Professor of Religious Studies
Georg-August-Universität Göttingen, Social Science Department
Göttingen, Germany
Friday (8/4) 6:10-6:30PM
Since 2015 Germany has received more than a million refugees, mainly from the Near and Middle East, many of whom had to be housed in provisional emergency shelters, such as school gyms or old caserns. Focusing on expert interviews with camp directors and social workers, the talk investigates how these emergency shelters have dealt with religious practice and diversity, e.g. by providing prayer rooms, accounting for dietary needs, assisting with religious celebrations, and collaborating with local religious communities of various backgrounds.
SATURDAY (8/5) 4:00-5:10PM
The objective of this Research Laboratory is to explore the role of temporal and spatial boundaries for the enhancement of life. While refuge migration provides an example of how the crossing of spatial boundaries might save or enhance life, patience or enduring and embracing vulnerability of finite, temporal life point to the acceptance or cultivation of boundaries as modes of the enhancement of life. In addition to engaging the philosophical and sociological meanings of time and space for enhancing life, often in paradoxical ways, we also turn to the resources of the religions. In religious traditions, the ‚boundary management‘ between present and future and between (finite) time and eternity offer tools to discuss the topic of enhancing life in an differentiated way.
Research Laboratories allow audience members to interact with a panel of ELP Scholars and Interlocutors in addressing a problem of public relevance. We invite active participation from audience members in the creation of new knowledge.
Alexander-Kenneth Nagel is a Full Professor for Religious Studies at the Georg-August-University in Göttingen (Social Science Department). After graduating from the University of Bremen with an M.A. in Religious Studies (2004) and Sociology (2005), Nagel earned a PhD (Dr. rer. pol.) in Political Sociology with a thesis on the institutional dynamics of policy networks.

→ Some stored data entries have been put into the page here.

Simulation summary

compound; space group; system; method; remark; result
gas-phase reaction Sb(NiPr2)3 → SbH(NiPr2)2 + iPrN=CMe2; -; -; ωB97M-V//PBE0-D3(BJ); not checked against measurements; "single-step enthalpy barrier at 298 K 231.7 kJ mol⁻¹; one-step free-energy barrier, ΔG‡, at T = 298 K and p = 1 bar 230 kJ mol⁻¹; one-step free-energy barrier, ΔG‡, at T = 500 K and p = 1 bar 230 kJ mol⁻¹; one-step free-energy barrier, ΔG‡, at T = 700 K and p = 1 bar 229 kJ mol⁻¹"
InAs (indium(III) arsenide); F-43m; Ge substituting for As at the (110) antiphase boundary, after sliding sideways from the ideal structure, charge -1; PBEsol on r2SCAN geometries; "not checked against measurements; the reference site may not be converged"; segregation energy at the site closest to the fault plane (negative = bound) -0.342 eV
gaseous MoS2; -; name: molybdenum disulfide; ωB97X-D3(BJ); -; "molybdenum–sulfur distance (centre to ligand) 2.084 Å; ∠S–Mo–S 114 °"
BN* + * → B* + N* on Ni/Si-terminated NiSi(111), with * a surface site; -; -; r2SCAN+rVV10//rev-vdW-DF2; not checked against measurements; reaction energy relative to isolated adsorbed species, without coadsorbate interactions 0.39 eV
amorphous WO3 with 4.1 OH/nm² (model of the native oxide on W); -; "reaction O-H* + Ru(tmm)(CO)3 → O-Ru(CO)3(tmm·H)* (Ru(tmm)(CO)3 = tricarbonyl(trimethylenemethane)ruthenium) at a full inhibitor layer of butylphosphonic acid (bound by BuPO3H2 + OH* → PC4H10O3* + H2O; 1.4 per nm²), 1.46 nm² cell"; rev-vdW-DF2//r2SCAN+rVV10; "not checked against measurements; one patch of a glass that a learned potential made"; "apparent activation energy relative to the separated reactants 0.16 eV; activation energy from the adsorbed state 0.79 eV; shift of the transition-state energy by the inhibitor, inhibited less uninhibited surface, each at its best site -0.19 eV; reaction energy from the separated reactants to the adsorbed products -0.71 eV"
Mo3Al; Pm-3n; chemical (antisite) disorder, long-range order parameter 0.50, where 1 is ordered and 0 random; LDA on PBEsol geometries; -; "electronic density of states at the Fermi energy, N(E_F) 0.65 states/(eV atom); ΔE per atom with respect to the ideal crystal 0.186 eV atom⁻¹"
gaseous InMe(iBu); -; name: isobutyl(methyl)indium; CCSD(T)//ωB97X-D3(BJ); not checked against measurements; "vertical IE 6.49 eV; IP_ad 5.58 eV; EA_vert 0.84 eV; adiabatic electron affinity 1.39 eV; vertical detachment energy (VDE) of the anion 1.62 eV"
NH2-terminated α-cristobalite SiO2(101) (4.9 NH2/nm²); -; reaction N-H* + MoCl5 → N-MoCl4* + HCl, 1.63 nm² cell, gas at 10 Pa; transition-state theory on HSE06-D3(BJ)//r2SCAN+rVV10; "not checked against measurements; the adsorbed by-product has given its proton to another atom; the slab has a lower form; the surface is metastable, as it has a lower form"; "Arrhenius activation energy of the gaseous product's desorption step, 250 °C 0.75 eV; log10 of the desorption rate constant of the gaseous product in s⁻¹ at 250 °C 9.4"
scission of surface-bound CoH(PF3) into surface-bound CoH and PF3 on the Co/Si termination of CoSi(100); -; -; RPBE//rev-vdW-DF2; no saddle, as the path falls straight to the products; E_a along the proposed path (from the adsorbed reactant) 0.04 eV
Ge (germanium); Fd-3m; O interstitial at the (111) intrinsic stacking fault, charge 0; r2SCAN (VASP); -; "QTAIM charge of O at the energetically most favorable site in the fault -1.2 e; minimum O–Ge separation for the most stable site within the fault 1.790 Å; oxygen Bader net charge away from the fault (bulk-like site) -1.2 e; shortest nearest-neighbour distance d(O–Ge) at a site remote from the fault 1.789 Å; V_rel (far from the fault) 13.5 Å³"
diamond cubic Si; Fd-3m; Zn on Si's site next to interstitial F, charge +1, C1 symmetry, local vibrational mode: the only one, mainly a stretch of Si-F; DFT-r2SCAN; a nearby empty level may soften the modes too much; harmonic frequency shift on substituting ³⁰Si for ²⁸Si at a neighboring site 1.64 Å from the defect F atom -9.0 1/cm
an isolated pair of neutral Ne and Te atoms; -; lowest electronic state found, relative to the separate atoms; scalar-relativistic ωB97M-V; not checked against measurements; "interatomic potential at 3 Å 0.059 eV; interatomic potential at 3.25 Å 0.015 eV"
Mn at the [1-10]-tilt Σ3 (112) coherent twin boundary in body-centered cubic Mo; -; substituting for Mo, 8.22 solute atoms per nm²; r2SCAN + Landauer transport; "this method missed its lab check on pure metals' clean boundaries; the solute changed the boundary's structure; the functionals differ widely on the added resistance; what a magnetic solute adds depends strongly on the functional; may not be converged"; "ΔRA relative to the clean boundary 0.288 fΩ m²; RA product 0.948 fΩ m²; mean electron reflectance 53.2 %; ballistic Landauer conductance per unit area 0.5612 ×10¹⁵ S/m²"
pristine RuAl (110) facet; -; "surface Ru atom (bonded to 6 Al and 4 Ru, and to I of the adsorbate; 0.1 Å above the adsorbate-free surface's top heavy atom; one of 2 alike) beside intact adsorbed HI, coverage 1.00 per nm²"; RPBE ΔSCF on r2SCAN+rVV10 geometries; "its lab check passed, but had no case like this; its calibration, in a metal, may not carry over; at best metastable, as a reacted form is lower"; Ru 3d5/2 core-level binding energy relative to E_F (calibrated against one experimental peak) 278.68 eV
parallel bilayer of HfS2 on ZrS2 midway between AbC AbC and AbC BcA stacking; -; sites lettered from the bottom, anions in capitals, strained to a common lattice; HSE06-D3(BJ) on r2SCAN+rVV10 geometries; "not checked against measurements; sensitive to the layer spacing, which this method didn't relax"; ΔE relative to AbC AbC stacking 35.46 meV per unit cell
gas-phase dissociative ionization e⁻ + ZnMe2(thf) → ZnMe(thf) + CH3⁺ + 2 e⁻; -; thf: tetrahydrofuran; ωB97M-V//ωB97X-D3(BJ); not checked against measurements; 0 K thermochemical limit for the reaction 12.98 eV
bare monoclinic HfO2(-111); -; "surface Hf atom (bonded to 5 O, and to 2 F of the adsorbate; 1.3 Å below the adsorbate-free surface's top heavy atom) beside reacted ClF3 (split into ClF (on O) and 2 × F (on Hf)), coverage 0.76 per nm²"; PBEsol ΔSCF on r2SCAN+rVV10 geometries; "its lab check passed, but had no case like this; other products may be lower; less sure for a transition metal in a compound"; Hf 4f7/2 binding energy shift relative to the substrate peak 0.26 eV
thermally driven ALD of Al3Ta on (110)-oriented, Al-terminated Al3Ta with the pulse sequence Ta((CH3)3CN)(N(CH3)2)3 → AlH(CH3)2; -; doses: 10 Pa for 2 s then 100 Pa for 10 s, with 5 s purges; a mean-field microkinetic model on r2SCAN+rVV10//rev-vdW-DF2 (worse than guessing on published processes); "this model missed its lab check; growth from the precursor alone may be false; the model has no sink for the precursor's carbon, so any that stays limits growth; some by-products' volatility is assumed; the cycles deposit an excess of the co-reactant's metal, with solid AlN favoured; the co-reactant alone keeps depositing its own metal"; "net per-cycle Al growth at 300 °C 89 atoms/nm²; net per-cycle Ta growth at 300 °C 0.016 atoms/nm²"
Cr23C6-type Ni23B6; -; -; optB88-vdW//rev-vdW-DF2; not checked against measurements; ΔE_f -0.17 eV atom⁻¹
GaP; F-43m; Se on P's site at the intrinsic stacking fault on (111), charge +1; HSE06 on r2SCAN geometries (VASP); "not checked against measurements; uncertain by about 0.005 eV from the potential step across the fault"; dopant segregation energy at the site closest to the fault plane, taken from the side of the polar fault with the lower dopant energy, negative values meaning segregation is favored -0.019 eV
vacancy-compensated Mg-doped Pca2₁ ZrO2, Mg on 3.12% of cation sites and vacancies on 1.56% of O sites; -; (111) film at +1% biaxial strain, one quasi-random Zr31MgO63 cell; DFT-r2SCAN; not checked against measurements; "average low-frequency dielectric constant at constant strain 27.0; ε_zz^S (static, z along the film normal) 26.5; orientationally averaged ε_∞ 4.95; static dielectric constant along the long a axis at fixed strain 22.0; ε_b at fixed strain (static) 29.0; clamped static relative permittivity along the polar axis c 29.9"
monoclinic (P21/c) Hf0.5Zr0.5O2 with Lu on 12.5% of the cation sites and Ta on 12.5% of the cation sites; -; stress-free, one quasi-random Hf12Zr12Lu4Ta4O64 cell; r2SCAN+rVV10; -; "lattice angle β 99.1 °; average volume per cation 34.60 Å³"
Pca2_1 Hf0.5Zr0.5O2 (011) slab in vacuum (8 cation layers); -; polar axis c, Hf and Zr in alternate planes, with 3 × (O replaced by NH) on each face per 37 Å² cell; PBEsol on r2SCAN+rVV10 geometries; "not checked against measurements; includes the effect of the field from its faces' net charge; it may have no barrier to the lower form; only metastable"; "excess energy normalised to surface area, averaged over both sides, taking the crystal and free NH3 and H2O at 0 K as zero 2.826 J/m2; E − E_ref (ref.: bulk monoclinic P21/c with isolated NH3 and H2O at 0 K) 881.5 meV per cation"
amorphous In-Ga-Zn-O (In:Ga:Zn = 2:3:1); -; "O atom (of a hydroxyl; neighbours In at 2.15 Å (which has 6 O), In at 2.24 Å (6 O), In at 2.39 Å (5 O); H at 0.981 Å; 0.98 Å from the defect) at interstitial H (charge +1; as a hydroxyl; nearest metals Ga at 2.6 Å, In at 2.6 Å, Ga at 2.7 Å, In at 2.8 Å and In at 3.0 Å)"; HSE06 ΔSCF on r2SCAN geometries; "a learned potential made the glass; without the cell's charged background, about 0.2 eV higher per unit of positive charge"; O 1s binding energy relative to the average for oxygen in the defect-free film 1.44 eV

Between 2005 and 2009, he worked as a research associate at the Institute for Empirical and Applied Sociology (EMPAS) and the Collaborative Research Centre “Transformations of the State” in Bremen. In 2009 Nagel was appointed as an Assistant Professor for the Social Scientific Study of Religion at the Ruhr-University in Bochum and received tenure in 2014. In Bochum, he supervised the junior research group “Networking Religion: Civic Potentials of Religious Communities,” which was funded by the federal state of North Rhine-Westphalia (2009-2014). Nagel’s current research interests include the civic potentials of religious migrant communities, religious pluralization and institutionalized forms of interreligious encounter and the governance of religious diversity in modern immigration societies. His previous research concentrated on modern apocalypticism and faith-based organizations as social service providers. Recent publications include: Religiöse Netzwerke. Die zivilgesellschaftlichen Potentiale religiöser Migrantengemeinden [Religious Networks. Civic Potentials of Religious Migrant communities], Bielefeld: Transcript 2015 and Diesseits der Parallelgesellschaft. Neuere Studien zu religiösen Migrantengemeinden in Deutschland [Beyond Parallel Society: New Approaches to Religious Migrant Communities in Germany], Bielefeld: Transcript 2012.

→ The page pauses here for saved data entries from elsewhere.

Calculated properties

Formula  Space group  System  Functional  Remark  Result
r-BN  R3m  sheet, 2 layers  DFT-LDA  -  hole conductivity effective mass (directional harmonic mean) 1.294 m0
In3GaAl2P2As4  P1  -  DFT (PBEsol)  -  hole conductivity effective mass (directional harmonic mean) 0.130 m0; In2AlPAs2–Ga2AlPAs2 mixing energy (Cm endmembers as reference) 5.174 meV atom⁻¹
Rb2TeBrCl5  I4mm  -  DFT-LDA  -  hole conductivity effective mass (directional harmonic mean) 1.315 m0; ω_max(Γ) of the simulation cell 286.9 cm-1
ordered Sr0.6Ca0.4O  C2/m  -  DFT-LDA  -  hole conductivity effective mass (directional harmonic mean) 0.808 m0
BiSnSbTe4  R3m  -  DFT-LDA  doubtful: the gap is so narrow that the bands may be inverted  hole conductivity effective mass (directional harmonic mean) 0.074 m0
Sn2ZrS6  C2/m  -  GLLB-SC  -  hole conductivity effective mass (directional harmonic mean) 1.330 m0
Ga3AlIn2N6  P31m  -  RPBE  -  hole conductivity effective mass (directional harmonic mean) 0.409 m0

The project is to examine modern mass migration as a particular form and expression of spiritual aspirations and as a means to enhance human life. Migration has been among the first strategies of mankind to enhance life: drought, flooding and other natural disasters as well as every kind of human or animal enemies have been significant ‘push-factors’ from the early days on. Along with the emergence of more holistic worldviews and spiritual reasoning, however, utopian visions of a “promised land” have gained momentum as ideational driving forces and ‘pull factors’ to leave the mediocrity of one´s home and venture for a better world. These visions of enhancement may, but need not be explicitly religious and can include the wish for freedom of religion or speech (e.g. in case of religious minorities) as well as more worldly hopes for the peace and well-being of future generations. At any rate, however, they dwell on an emphatic notion of the future ‘place to be’, thus creating a counter-world to a given status quo.
While previous research has focused on monetary challenges or assets of migration (economics), matters of integration and social cohesion (sociology) or a hybridization of identities or cultural production (cultural anthropology) the project sets out to develop a sociology of religion perspective on migration which pays due attention to the role of religious imaginaries in fostering and structuring migration processes. It will provide original empirical insights departing from the research question: “how do concepts of enhancement change after the counter-world has become the actual world?”